Crassus: Windows privilege escalation discovery tool

Windows privilege escalation

Crassus Windows privilege escalation discovery tool

Why “Crassus”?

Accenture made a tool called Spartacus, which finds DLL hijacking opportunities on Windows. Using Spartacus as a starting point, we created Crassus to extend Windows privilege escalation finding capabilities beyond simply looking for missing files. The ACLs used by files and directories of privileged processes can find more than just looking for missing files to achieve the goal.

Features

  • Parsing ProcMon PML files natively. The log (PML) parser has been implemented by porting partial functionality to C# from https://github.com/eronnen/procmon-parser/. You can find the format specification here.
  • Crassus will create source code for proxy DLLs for all missing DLLs that were identified.

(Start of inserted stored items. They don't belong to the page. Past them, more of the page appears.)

Properties predicted by machine learning for materials that may not exist (not first-principles results):

ML-r²SCAN with hybrid band edges run on interface between a-Ge0.7Hf0.3O1.22N0.52 and Si (remark: a learned potential made the glass; this method failed a lab check) finished: conduction-edge offset (barrier for electrons) = 0.7 eV
ML-r2SCAN meta-GGA run on Ba6TaGa5Ru2 (space group Pmm2) finished: bare plasma frequency ω_pl = 1.8 eV
ML-r2SCAN meta-GGA run on BeAl4S7 (space group C2, No. 5), neutral S monovacancy, sulfur chemical potential at its upper limit finished: ΔE_f = 3.4 eV
ML-r2SCAN meta-GGA run on Y9Al3P4 (space group F-43m, No. 216) finished: bare plasma frequency ω_pl = 1.1 eV
ML-HSE06 + SOC run on Al0.25Ga0.75As0.8125P0.1875/Zn0.375Mg0.625S0.5625Te0.4375 on GaAs(110) (remark: this method failed a lab check) finished: valence-band edge of Al0.25Ga0.75As0.8125P0.1875 above that of Zn0.375Mg0.625S0.5625Te0.4375 = 0.5 eV
ML-r2SCAN meta-GGA run on Ni3Ga3Al (space group R3m, No. 160) finished: bulk modulus B_0 = 148 GPa
an ML model of a dielectric-dependent hybrid + SOC run on β-Al0.5In0.5GaO3/β-(Al0.25Ga0.75)2O3 heterojunction on β-Y2O3(001) (remark: this method failed a lab check) finished: conduction-band edge of β-Al0.5Ga1.5O3 above that of β-Al0.5In0.5GaO3 = 0.3 eV
ML-r²SCAN+rVV10 run on HfSc3Co2Ir2 (space group Fm-3m, No. 225) finished: modulus of rigidity (G) = 76 GPa
ML-r2SCAN meta-GGA run on Sr4TcO6 (space group R-3c, No. 167), Tc_Sr + Sr_Tc antisite pair, charge: 0 finished: formation energy of a close antisite pair = 4.1 eV
ML-HSE06 hybrid DFT run on SrCu4H12 (space group Im-3) finished: predicted band-gap energy = 0.0 eV
ML-HSEsol run on La2Ti3O9 (space group I23, No. 197) finished: formation energy from the elements = -3.4 eV per atom
ML-r²SCAN with HSE06 band edges run on boron arsenate (space group Cc, No. 9), F incorporated on the O sublattice (remark: further charges may be stable) finished: (+/0) thermodynamic transition level above the valence band edge = 3.5 eV
ML-r2SCAN meta-GGA run on Na18BeH20 (space group P-42m, No. 111) finished: modulus of rigidity (G) = 17 GPa
ML-HSE06 hybrid DFT run on RbScGe (space group Pbcm, No. 57), (102) slab, from the bulk band edges finished: ionization energy = 2.6 eV
ML-r²SCAN+rVV10 run on AuO(OH) (2L) (remark: this method failed a lab check) finished: separation work = 0.63 J m⁻²
ML-r2SCAN meta-GGA run on solid solution of mercury in nickel at a temperature of 650 K finished: ΔG_seg at grain boundaries = -0.8 eV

For instance, if an application is vulnerable to DLL Hijacking via version.dll, Crassus will create version.cpp and version.def  files for you with all the exports included in it. By default, the proxy DLLs will launch calc.exe. Build scripts are included to build the DLLs on Visual Studio or MinGW.
  • For other events of interest, such as creating a process or loading a library, the ability for unprivileged users to modify the file or any parts of the path to the file is investigated.
  • Able to process large PML files and store all events of interest in an output CSV file.

Use

  1. In Process Monitor, select the Enable Boot Logging option.
  2. Reboot.
  3. Once you have logged in and Windows has settled, optionally also run scheduled tasks that may be configured to run with privileges.
  4. Run Process Monitor once again.
  5. When prompted, save the boot log.
  6. Reset the default Process Monitor filter using Ctrl-R.
  7. Save this log file, e.g., to boot.PML. The reason for re-saving the log file is twofold:
    1. Older versions of Process Monitor do not save boot logs as a single file.
    2. Boot logs by default will be unfiltered, which may contain extra noise, such as a local-user DLL hijacking in the launching of of Process Monitor itself.